Mrs. Henderson doesn't blame her children for leaving. She believes the continuity of family farming was interrupted not only in Cleremont, but across the Midwest, while her children were going through school.

She says they became more involved in after-school activities than previous generations, and didn't cherish the farm life like she and Bert.

"To us, it was always fun to work. It's not fun for them," she says. "Always the work came first. The cattle always got fed first."

But they believe there are many young farmers still wanting to make the commitment. It's why Bert called Iowa State University's Farm On program.

"I wanted to help somebody else get started. This is the third time I've tried," he says.

Bert chose 20-year-old Zack Miller from nearby Cleremont. He's been with the couple since March.

Mr. Miller works well with cows, the Hendersons say, but they are uncertain whether he's mature enough to handle the operation over the long term.

"He jumps into things without research," says Bert. "You have to take it slow. He wants to revolutionize the operation."

Bad spring weather has boosted milk prices a bit, but Bert admits it might take a mini revolution for dairy farming to again become financially secure.

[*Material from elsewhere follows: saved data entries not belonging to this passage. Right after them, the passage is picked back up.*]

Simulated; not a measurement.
{"formula": "Mg2Cu3Si", "space_group": "P6_3/mmc", "property": "Seebeck coefficient against doping and temperature", "of": {"carriers": "holes"}, "method": {"name": "Boltzmann equation at a constant relaxation time, on r²SCAN's bands with spin–orbit coupling", "program": "The DFT code and BoltzTraP2 26.3.1", "known_error": "In our tests on six undoped semimetals at 300 K, it had the wrong sign in four, and missed the measured coefficients by 9 to 177 μV/K. In later tests with the DFT code on ScAs and WSi₂, whose bands overlap by over 1 eV, it had the right signs, and missed their small coefficients by up to 7 μV/K. Our only test on a doped crystal whose bands overlap by over 0.1 eV in r²SCAN was Cu₃SbSe₄, which is really a semiconductor, and there it missed measured coefficients by up to 340 μV/K."}, "notes": ["Each mass is that of one parabolic band with as many holes and the same conductivity or Seebeck coefficient. Those are of the holes alone, and count the undoped crystal's own among them.", "The values without an axis are for grains of all orientations side by side.", "While one sign of carrier conducts, the coefficient depends on how the relaxation time changes with energy, and not on its length. The second set of values has scattering in proportion to the density of states, which in doped crystals missed measurements by more, nearly always falling short, and sometimes had the wrong sign. Among undoped semimetals it had the measured sign in CoSi, NbP, NbAs, TaAs and ScAs, but on r²SCAN's bands not in Fe₂VAl.", "Doping only moves the Fermi level in the static crystal's bands, which is crude at 10²¹ per cm³. Phonon drag and polarons are left out, and whether the crystal can be so doped or so heated isn't calculated."], "caution": "Some of these results are doubtful; see the notes after them.", "structure": {"cell": {"a": 4.977, "c": 7.821}, "sites": [["Mg", "4f", "1/3", "2/3", 0.0607], ["Cu", "6h", 0.8316, 0.6632, 0.25], ["Si", "2a", 0, 0, 0]], "relaxed_in": "r²SCAN", "starting_structure": "a calculated one from the Materials Project"}, "values": {"seebeck_coefficient_microvolt_per_K": null}, "ground_state": {"method": "r²SCAN", "program": "dft", "energy_above_hull_meV_per_atom": 0, "magnetic_order": "none"}, "notes_on_the_results": {"notes": ["The interpolation misses further points by about 19 meV and puts a band edge 86 meV beyond every calculated level, which is more than our check allows. So the figures are only a guide, and aren't counted as this crystal's values.", "The undoped crystal's own electrons and holes change the coefficient by 10 μV/K or more up to 10²¹ per cm³ at 300 K, up to 10²¹ at 600 K and up to 10²¹ at 900 K, and the second set's often at heavier doping and lower temperature too. Those values hang on the overlap, and on giving electrons and holes the same relaxation time. r²SCAN can close a real gap.", "The bands have an overlap of 2.12 eV, against an overlap of 2.21 eV without spin–orbit coupling. A narrow gap or an overlap can change much with the method, and these results with it.", "Within 0.3 eV of their top, the valence bands have maxima at K (2 valleys). Valleys with a barrier of under 15 meV between them count as one.", "BoltzTraP2 interpolated the bands from 680 k-points that symmetry leaves distinct, and misses further points in and around the overlap by about 19 meV.", "If the real crystal has a gap, even HSE06 may leave it too narrow or closed, since the structure was relaxed without one, which can move the bonds that set it.", "The undoped values hang on the overlap, and the coefficient above all on the assumption that electrons and holes have the same relaxation time. At 300 K the two sets disagree even in its sign, so the bands alone don't settle it.", "The highest power factor is sought among the dopings of 10¹⁷ to 10²¹ per cm³ that give the coefficient the carriers' own sign, and leave the Fermi level within 0.5 eV of the overlap. At 600 and 900 K it is still rising at one of those limits. At 300, 600 and 900 K its coefficient is under 100 μV/K in size, so the carriers' own conduction of heat would leave a poor thermoelectric."]}, "run_times": {"this_property": ["r²SCAN+SOC single point with band energies, 6 runs (12 atoms, 486 k-points): from 32 s (bands at 30 k-points) to 52 s (bands at 174 k-points) on 16 vCPUs (AMD EPYC), summing to 4.4 min.", "BoltzTraP2, band interpolation and Boltzmann transport (12 atoms, 16 bands, 680 irreducible k-points): 32 s on 4 vCPUs (AMD EPYC).", "BoltzTraP2, band interpolation and search for valleys (12 atoms, 16 bands, 680 irreducible k-points): 24 s on 4 vCPUs (AMD EPYC).", "Together these used 74 vCPU-minutes."]}}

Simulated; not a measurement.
{"formula": "La3Co7Pd2", "space_group": "R-3m", "property": "electric field gradients and quadrupole couplings", "method": {"name": "r²SCAN", "program": "our DFT code", "known_error": "In our tests on 74 crystals, none a known magnet or with a U, 83 quadrupole couplings lay typically 10% from the measured ones, but small ones can be far off, and in four salts with nearly degenerate d orbitals Fe's Mössbauer splittings were mostly 1.6 to 3 times too large."}, "notes": ["The gradients are for atoms at rest. Vzz is the tensor's principal value of largest size. A coupling is the size of eQVzz/h, for the isotope's tabulated quadrupole moment Q (Stone, IAEA, INDC(NDS)-0833, 2021). A site's number counts its element's sites in the structure's order.", "The gradient at Pd is what is left of large parts that cancel. In our repeats of gradients over 0.3 × 10²¹ V/m² that passed our other checks, our DFT code's and VASP's sizes differed by over a quarter at 3 of 36 sites of Pd and 12 of 55 of Pt.", "The remaining notes are on the crystal's structure and ground state.", "r²SCAN puts the magnetic metals Cr, Fe and Co too low in energy beside many of their compounds, so one that has been made can seem unstable, most of all where that element is among its competing phases.", "r²SCAN can give a metal moments that are too large, or that the real one lacks, and can choose the wrong order."], "caution": "Some of these results are doubtful; see the notes after them.", "structure": {"cell": {"a": 5.062, "c": 27.008}, "sites": [["La", "3a", 0, 0, 0], ["La", "6c", 0, 0, 0.1385], ["Co", "3b", 0, 0, 0.5], ["Co", "18h", 0.1684, 0.8316, 0.2512], ["Pd", "6c", 0, 0, 0.3323]], "relaxed_in": "r²SCAN", "starting_structure": "a guess, made by putting other elements into a known structure and scaling its cell"}, "values": {"sites": {"La1": {"Vzz_1e21_V_per_m2": 8.97, "asymmetry": 0.0, "isotope": "139La", "quadrupole_coupling_size_MHz": 44.7, "highest_NQR_line_MHz": 9.58}, "La2": {"Vzz_1e21_V_per_m2": -5.79, "asymmetry": 0.0, "isotope": "139La", "quadrupole_coupling_size_MHz": 28.8, "highest_NQR_line_MHz": 6.18}, "Co1": {"Vzz_1e21_V_per_m2": -3.13, "asymmetry": 0.0, "Vzz_axis": "along c", "isotope": "59Co", "quadrupole_coupling_size_MHz": 31.8, "highest_NQR_line_MHz": 6.82}, "Co2": {"Vzz_1e21_V_per_m2": 3.05, "asymmetry": 0.11, "isotope": "59Co", "quadrupole_coupling_size_MHz": 31.0, "highest_NQR_line_MHz": 6.63}, "Pd": {"Vzz_1e21_V_per_m2": -9.72, "asymmetry": 0.0, "isotope": "105Pd", "quadrupole_coupling_size_MHz": 155, "highest_NQR_line_MHz": 46.6}}}, "ground_state": {"method": "r²SCAN", "program": "our DFT code", "energy_above_hull_meV_per_atom": 196, "magnetic_order": "ferrimagnetic", "kind_of_order_is_decided_in_this_method": false}, "notes_on_the_results": {"notes": ["By Löwdin's projections, Co1's d orbitals hold 7.76 electrons, and dxy + dx²−y² − (dxz + dyz)/2 − dz² is +0.17, with z along the axis of Vzz; Co2's d orbitals hold 7.78 electrons, and dxy + dx²−y² − (dxz + dyz)/2 − dz² is −0.07, with z along the axis of Vzz. These counts move charge from anions to cations, so they compare only between sites with like neighbours, and to about 0.03 electron. A positive imbalance makes Vzz more positive, but uneven p orbitals, which aren't counted, often outweigh it.", "At La1, La2 and Pd, a coarser mesh of k-points may change the gradient by up to a quarter, or by 0.04 × 10²¹ V/m² where it is small.", "The gradients are those of the magnetic state, whose order, uneven filling of the orbitals or slight distortion can give a site a gradient or an asymmetry that the structure's symmetry forbids. Where it makes a site's atoms differ, the largest is given. Vzz runs from −1.99 to +3.05 at Co2 and from −5.79 to −4.81 at La2. An NQR line leaves out the hyperfine field of that order, which would split it.", "The remaining notes are on the crystal's structure and ground state.", "The magnetic order is undecided, since most of the net moment is that of Co spins, alone or in chains or layers, on which the other spins' couplings largely cancel, and no order was obtained that differs only in that these alternate.", "In its magnetic order, a distortion shifts atoms by up to 0.01 Å, which is averaged out in the structure that is given."]}, "run_times": {"this_property": ["Our DFT code, r²SCAN single point with electric field gradients, 2 runs (12 atoms, spin-polarised): 58 s (500 k-points) and 2.1 min (1,323 k-points) on 16 vCPUs (AMD EPYC).", "Our DFT code, r²SCAN single point (12 atoms, 500 k-points, spin-polarised): 89 s on 16 vCPUs (AMD EPYC).", "Together these used 72 vCPU-minutes."]}}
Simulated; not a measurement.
{"formula": "RbBaScSi3O9", "space_group": "P2_1/c", "property": "point defect", "of": {"defect": "Zr on Sc's site"}, "method": {"name": "r²SCAN supercell at one k-point, searched from several starting structures in PBEsol, corrected for its size, and set against HSE06's band edges", "program": "VASP 6.6.1, with our DFT code for the band edges and the permittivity, and pydefect 0.10.1 for the correction"}, "notes": ["Charges from +1 to −1 were calculated, in a supercell of 120 atoms whose images lie 12.4 Å apart. There, at one mean-value k-point, away from Γ, VASP relaxed ten defect structures with PBEsol, and then, with r²SCAN, the best at each charge that the defect held. A relaxation stops, often at its first step in the second functional, once it is predicted to gain under 4 meV more in the first or 8 meV in the second, and that gain is counted. One that runs out of steps may have up to 50 meV left. The size correction (after Kumagai and Oba) uses a static permittivity of 8.5 to 10.1 by axis.", "The remaining notes are on the crystal's structure and ground state.", "The gap in r²SCAN is typically 20 to 30% too narrow, by our tests."], "caution": "Some of these results are doubtful; see the notes after them.", "values": {"host_band_gap_eV": 6.5, "stable_charges": [1, 0], "further_charges_may_be_stable": true, "transition_levels": [{"charges": "+1/0", "above_valence_band_eV": null, "below_conduction_band_eV": null}], "formation_energy_with_fermi_level_at_valence_band_top_eV": {"+1": -4.12, "0": null}, "formation_energy_with_fermi_level_in_mid_gap_eV": -0.87, "growth_for_these_energies": {"favours_the_defect": "most", "chemical_potentials_from_elements_at_0_K_eV": {"Zr": -2.28, "Sc": -2.77}, "in_equilibrium_with": ["elemental Si", "solid BaSc₂Si₃O₁₀ from the Materials Project", "solid RbBaScSi₂O₇ from our own calculations", "solid BaSiO₃ from the Materials Project", "solid Rb₂ZrSi₃O₉ (structure by analogy)"]}, "unpaired_electrons": {"+1": 0, "0": 1}}, "structure": {"cell": {"a": 6.97, "b": 10.226, "c": 13.758, "beta": 120.36}, "sites": [["Rb", "4e", 0.1648, 0.0537, 0.4207], ["Ba", "4e", 0.1711, 0.0588, 0.9122], ["Sc", "4e", 0.4777, 0.5039, 0.7343], ["Si", "4e", 0.1155, 0.2482, 0.6229], ["Si", "4e", 0.2503, 0.7465, 0.816], ["Si", "4e", 0.3698, 0.7357, 0.058], ["O", "4e", 0.0092, 0.2478, 0.2067], ["O", "4e", 0.0998, 0.7149, 0.0048], ["O", "4e", 0.1939, 0.1072, 0.1107], ["O", "4e", 0.2408, 0.6297, 0.7364], ["O", "4e", 0.2793, 0.1275, 0.6536], ["O", "4e", 0.3014, 0.6069, 0.295], ["O", "4e", 0.4097, 0.706, 0.9498], ["O", "4e", 0.44, 0.6132, 0.5899], ["O", "4e", 0.4945, 0.1252, 0.352]], "relaxed_in": "r²SCAN", "starting_structure": "a measured one from the Crystallography Open Database"}, "ground_state": {"method": "r²SCAN", "program": "our DFT code", "energy_above_hull_meV_per_atom": 0, "magnetic_order": "none"}, "notes_on_the_results": {"notes": ["Aligned by the mean electrostatic potential, HSE06's valence-band top lies 0.80 eV below r²SCAN's, and its conduction-band bottom 0.24 eV above r²SCAN's, whose gap is 5.46 eV with the supercell's settings. Unless it is said below, a deep level stays put while those edges move, so its depth changes by that edge's shift.", "It isn't known whether the defect can turn negative.", "At a charge of +1, it has 6 O at 2.03 to 2.14 Å, where Sc had 6 O at 2.05 to 2.18 Å. At a charge of 0 the defect has the localised electron. 86% of its orbital is on one Zr. The Zr's 6 bonds to O, of 2.03 to 2.14 Å, lengthen by between 0.04 and 0.13 Å.", "The following capture's numbers are only for information, and aren't settled, since the energy of one of its two charges isn't. At a charge of 0 the defect can capture a hole from the valence-band top, which frees 5.10 eV. The atoms then move, by 2.6 amu^½ Å in mass-weighted distance, and give 1.14 eV to phonons, so the emission peaks at 3.96 eV. Of that relaxation, 0.39 eV is the correction for the cell's size, mostly for the ions' polarisation beyond it. The motion and its forces are only those within the cell. By the forces that set off that motion, the phonons' mean energy is 89 meV, and so the Huang–Rhys factor is 13. That makes the band 0.75 eV wide at half its height in the cold, and 0.77 eV at 300 K. The two states' parabolas cross 3.4 eV up, which is the classical barrier to capture without light. Any error in HSE06's gap passes into these energies.", "Where Zr has a partly filled d or f shell, its levels are less sure, since r²SCAN misplaces such a shell. At a charge of −1 the extra electrons spread widely from each of the search's usual starting structures that settled in PBEsol, whose conduction band lies too low. So four distorted starting structures were relaxed again at a k-point where that band lies 0.42 eV higher. None gave a settled structure with those electrons localised in the gap. A DX centre isn't ruled out.", "At a charge of 0 the electron settles deeply on Zr, whose empty d levels r²SCAN may put far too low, so that charge's energy and levels aren't settled.", "These numbers aren't settled, and are only for information. With the Fermi level at the valence-band top, the formation energy came out at 0.98 eV at a charge of 0. A localised carrier's energy is from an orbital of the distorted cell without it, and moves with its band edge from r²SCAN to HSE06. Counted from the valence-band top, the runs put the level (+1/0) at 5.10 eV.", "O₂ is taken as no richer than at 1000 K and 1 bar, and all else is at 0 K. With the Fermi level less than 4.12 eV above the valence-band top its energy is below zero, so it would form until it had pushed the Fermi level back.", "Only the nearest neighbours are listed, so longer bonds may be left out. HSE06 often makes so wide a gap too narrow, by a few tenths of an eV or, in the widest, by over 2 eV, so levels may lie further from one edge or both than is given, and one just inside the true gap may be missed. The edges' error also passes into the formation energies of charged states, and of those with a shallow or localised carrier."], "on_the_method": {"known_error": "Twenty donors' levels were 0.15 eV from measured ones on average, but the seven deeper than 0.1 eV were 0.4 off and the worst 1.4; formation energies were 0.5 eV off for Schottky and Frenkel pairs, nearly all in halides, and a like calculation of neutral oxygen vacancies was 0.8 eV off."}}, "run_times": {"this_property": ["Our DFT code, r²SCAN single point (60 atoms, 12 k-points): 15 s on 16 vCPUs (Intel Xeon).", "Our DFT code, HSE06 single point with band energies (60 atoms, 8 k-points, bands at 1 k-point): 5.2 min on 32 vCPUs (Intel Xeon).", "Our DFT code, r²SCAN single point with band energies (60 atoms, 36 k-points, bands at 4 k-points): 16 s on 16 vCPUs (AMD EPYC).", "Our DFT code, r²SCAN DFPT Γ-point phonons, permittivity and Born charges with their ground state (60 atoms, 12 k-points, further k-points of its own for the field's response): 4.9 min on 16 vCPUs (Intel Xeon).", "pydefect, finite-size charge corrections, 15 runs: 2 to 3 s each on 4 vCPUs (Intel Xeon), summing to 33 s.", "Its runs, timed or not, include those on the perfect crystal, and any on an element, but not those behind its hull of competing phases."]}}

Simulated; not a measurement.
{"formula": "LaRh2In5", "space_group": "Immm", "property": "orbital make-up of the electronic states", "method": {"name": "r²SCAN, with Löwdin's projections of the states", "program": "our DFT code", "known_error": "In our tests on 61 crystals, our DFT code and VASP agreed within 0.05 eV on a centre and 1 point on a share nine times in ten, but another choice of orbitals often changes a share by 10 to 60% of itself, and typically moves a centre by 0.1 eV, or by 0.3 for an early metal's d and 0.7 for a metal's p."}, "notes": ["Our DFT code projects the states on free atoms' orbitals, made orthogonal by Löwdin's method, and our own script averages over energy, so counts and shares are approximate.", "A shell's centre is the mean energy of the middle 80% of its filled states, over all its element's atoms, and its marks are the means around their 10% and 90% points. Its count includes its share of the bonds, so a formally empty shell has one too.", "Energies are from the Fermi level, and states are counted down to −12 eV, or −17 for La 5d, In 5s and In 5p. A shell may have gaps between its marks, so its centre is a mean and needn't be a level. Weight in a distant band can pull a mark far out, and the centre too.", "Densities of states are of both spins, and are converged to about 5%, except beside narrow peaks and in dips. Those at the Fermi level are averaged over about 0.1 eV, so beside a steep edge they take in its tail.", "The rest of the states lies in shells that aren't named, such as most elements' outer s, or in no orbital, as between the atoms. Most metals' empty p shells aren't projected on, so their neighbours' counts and shares take in part of that weight.", "The d shell of La is wide enough to take in part of the neighbours' states, so its weight in the filled states and at the Fermi level can be too high.", "The f shell of La is empty in the free atom, so its count is mixed in from other states, and its weight in the filled states and at the Fermi level depends much on the projection.", "These states are calculated without spin–orbit coupling, which would split In 5p."], "structure": {"cell": {"a": 4.294, "b": 7.96, "c": 10.565}, "sites": [["La", "2a", 0, 0, 0], ["Rh", "4j", 0.5, 0, 0.2534], ["In", "2d", 0.5, 0, 0.5], ["In", "8l", 0, 0.1941, 0.3456]], "relaxed_in": "r²SCAN", "starting_structure": "a calculated one from the Alexandria database"}, "values": {"filled_shells": {"La 5d": {"electrons_per_atom": 1.9, "centre_eV": -2.04, "lower_mark_eV": -5.6, "upper_mark_eV": -0.4}, "La 4f": {"electrons_per_atom": 0.2, "centre_eV": -1.24, "lower_mark_eV": -3.4, "upper_mark_eV": -0.1}, "Rh 4d": {"electrons_per_atom": 8.5, "centre_eV": -2.24, "lower_mark_eV": -3.8, "upper_mark_eV": -0.9}, "In 5s": {"electrons_per_atom": 1.0, "centre_eV": -5.87, "lower_mark_eV": -8.8, "upper_mark_eV": -2.3}, "In 5p": {"electrons_per_atom": 2.0, "centre_eV": -3.23, "lower_mark_eV": -7.4, "upper_mark_eV": -0.6}}, "states_at_the_fermi_level_per_eV_per_atom": 0.45, "mean_states_per_eV_per_atom_in_ranges_from_the_fermi_level": {"−1.5 to 0 eV": 0.62, "−0.3 to 0 eV": 0.51, "0 to 0.3 eV": 0.4, "0 to 1.5 eV": 0.42}, "shares_at_the_fermi_level_percent": {"In 5p": 44, "Rh 4d": 28, "La 5d": 14, "In 5s": 5, "La 4f": 3, "the rest": 6}, "states_at_the_fermi_level_per_eV_per_atom_of_its_element": {"La 5d": 0.5, "La 4f": 0.11, "Rh 4d": 0.52, "In 5s": 0.038, "In 5p": 0.32}}, "ground_state": {"method": "r²SCAN", "program": "our DFT code", "energy_above_hull_meV_per_atom": 51, "magnetic_order": "none"}, "notes_on_the_results": {"notes": ["Within 1.5 eV of the Fermi level the density of states, per eV and atom and averaged over about 0.1 eV, is highest (0.87) at the lower end of that range. Within 1.5 eV of the Fermi level it is lowest (0.31) at +0.40 eV."]}, "run_times": {"this_property": ["Our DFT code, r²SCAN single point with density of states (8 atoms, 9×9×9 k-mesh, 17×17×17 k-mesh for the density of states): 50 s on 16 vCPUs (AMD EPYC)."]}}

Efforts in New England to preserve independent dairies, for example, have largely failed. The recent Farm Bill passed by Congress includes no provision to continue the dairy compact there, which aimed to raise regional dairy prices by shutting out competition.

Sixty-four dairy farms have gone out of business in the three years of the compact's existence, while only 57 collapsed in the previous three years. Most experts agree, however, some government effort is necessary to keep smaller dairies afloat.